Wisconsin matchup set in battleground Senate race

Politics

MADISON, Wis. (AP) — Wisconsin Lt. Gov. Mandela Barnes won the Democratic Senate primary Tuesday and will face two-term Republican Sen. Ron Johnson in what is expected to be one of the country’s most competitive races for control of the U.S. Senate.

Barnes’ top rivals dropped out of the race late last month and backed the former legislator, a sign of Democrats’ intense focus on defeating Johnson, who is one of former President Donald Trump’s most vocal supporters. The Senate is currently split 50-50, with Democrats relying on the vice president to break ties, and the Wisconsin contest is one of the few races seen as toss-ups in November.

Barnes contrasted his middle-class upbringing with the millionaire Johnson, who he said caters to special interests and wealthy donors.

“Wisconsin deserves to be represented by leaders who have a firsthand understanding of the challenges they’re facing and their hopes for the future,” Barnes said in a statement Tuesday. He would be Wisconsin’s first Black senator if elected.

Johnson called Barnes the “most radical left candidate” Democrats could have chosen.

“This is a contest between radical left socialism versus freedom and prosperity,” he said.

Voters also were choosing a Republican nominee for Wisconsin governor who could reshape how elections are conducted in the marquee battleground, where Trump is still pressing to overturn his 2020 loss and backing candidates he sees as allies.

Trump has endorsed businessman Tim Michels, a self-described outsider who has put $12 million into his own campaign, against former Lt. Gov. Rebecca Kleefisch, who has support from former Vice President Mike Pence and ex-Gov. Scott Walker. Both candidates falsely claim the 2020 election was rigged, though Kleefisch has said decertifying the results is “not constitutional,” while Michels said “everything will be on the table.”

The race to face Democratic Gov. Tony Evers is another proxy war between Trump and Pence, one-time partners now pursuing different futures for the Republican Party. They also backed opposing GOP rivals in primaries in Arizona and Georgia — swing states that, like Wisconsin, are expected to be critical in the 2024 presidential race, when both men could be on the ballot.

Trump also has backed a little-known challenger to the state’s most powerful Republican, state Assembly Speaker Robin Vos, who has rejected the former president’s pressure to decertify the 2020 results.
Tuesday’s outcomes have far-reaching consequences beyond Wisconsin, a state that is almost evenly split between Republicans and Democrats and where 2022 will be seen as a bellwether for the 2024 presidential race.

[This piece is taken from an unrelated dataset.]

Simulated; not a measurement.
{"formula": "Ti2Ge", "space_group": "I4/mmm", "property": "magnetic ground state among collinear orders", "method": {"name": "r²SCAN", "program": "dft", "known_error": "On metals with no moment on V to Ni or in an f shell in our tests, it told rightly whether a magnet has a net moment or is an antiferromagnet in 4 of 7, gave moments to 7 of 18 that have no magnetic order, and made weak magnets' moments several times too large. Its competing phases and elements may have used one too. Put on one zero, their energies agreed within 0.13 meV per atom in nine of ten, but about one magnetic run in fifty ended in another state."}, "notes": ["The moments are spins alone, and a site's is that within a sphere whose radius is about 0.4 of its atom's shortest bond.", "A label such as Ti1 counts that element's sites, in the structure's order.", "r²SCAN can give a metal moments that are too large, or that the real one lacks, and can choose the wrong order."], "caution": "Some of these results are doubtful; see the notes after them.", "values": {"magnetic_order": "antiferromagnetic", "kind_of_order_is_decided_in_this_method": true, "net_moment_μB_per_formula_unit": 0.0, "site_moments_μB": {"Ti1": [0.59, -0.59], "Ti2": [0.13, -0.13, 0.0]}, "list_of_orders": [{"order": "the ground state's order (spins opposed in half of the Ti1–Ti1 pairs at 2.62 Å, half at 3.70 Å and half at 7.13 Å)", "energy_meV_per_magnetic_atom": -5.9}, {"order": "spins opposed in none of the Ti1–Ti1 pairs at 2.62 Å, none at 3.70 Å and all at 7.13 Å", "energy_meV_per_magnetic_atom": -2.6}, {"order": "parallel spins", "energy_meV_per_magnetic_atom": 0}, {"order": "spins opposed in half of the Ti1–Ti1 pairs at 2.62 Å, all at 3.70 Å and all at 7.13 Å", "energy_meV_per_magnetic_atom": 32}]}, "structure": {"cell": {"a": 3.694, "c": 14.324}, "sites": [["Ti", "4c", 0, 0.5, 0], ["Ti", "4e", 0, 0, 0.1776], ["Ge", "4e", 0, 0, 0.3611]], "relaxed_in": "r²SCAN", "starting_structure": "a calculated one from the Alexandria database"}, "ground_state": {"method": "r²SCAN", "program": "dft", "energy_above_hull_meV_per_atom": 24}, "notes_on_the_results": {"notes": ["By their coarse meshes of k-points, the list's energies can be several meV off.", "The crystal lies 24 meV per atom above another structure of this formula, one from Alexandria in space group P-62m.", "Spins are opposed in half of the Ti1–Ti1 pairs at 2.61 Å and in half at 3.69 Å.", "This is the lowest state found from ten collinear starts. The list's distances and energies, per magnetic atom, are from rougher runs with fewer k-points, on the structure relaxed from parallel spins. With the two compared states relaxed and with the full k-points, this state lies 10.2 meV per magnetic atom below parallel spins. The list leaves out further states, from +0.7 up. The atoms that count as magnetic here are half of the Ti.", "In its magnetic order, a distortion shifts atoms by up to 0.02 Å, which is averaged out in the structure that is given."]}}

The person elected governor this fall will be in office for the presidential election and will be able to sign or veto changes to election laws passed by the Republican-controlled Legislature. The next governor and U.S. senator also may sway decisions on issues from abortion to education and taxes.

“We’re a 50-50 state and so every race in Wisconsin, just by definition, is going to be decided by a few percentage points one way or another,” said former Gov. Jim Doyle, a Democrat. “And those few percentage points in Wisconsin may well determine what the course of the nation is in the coming years.”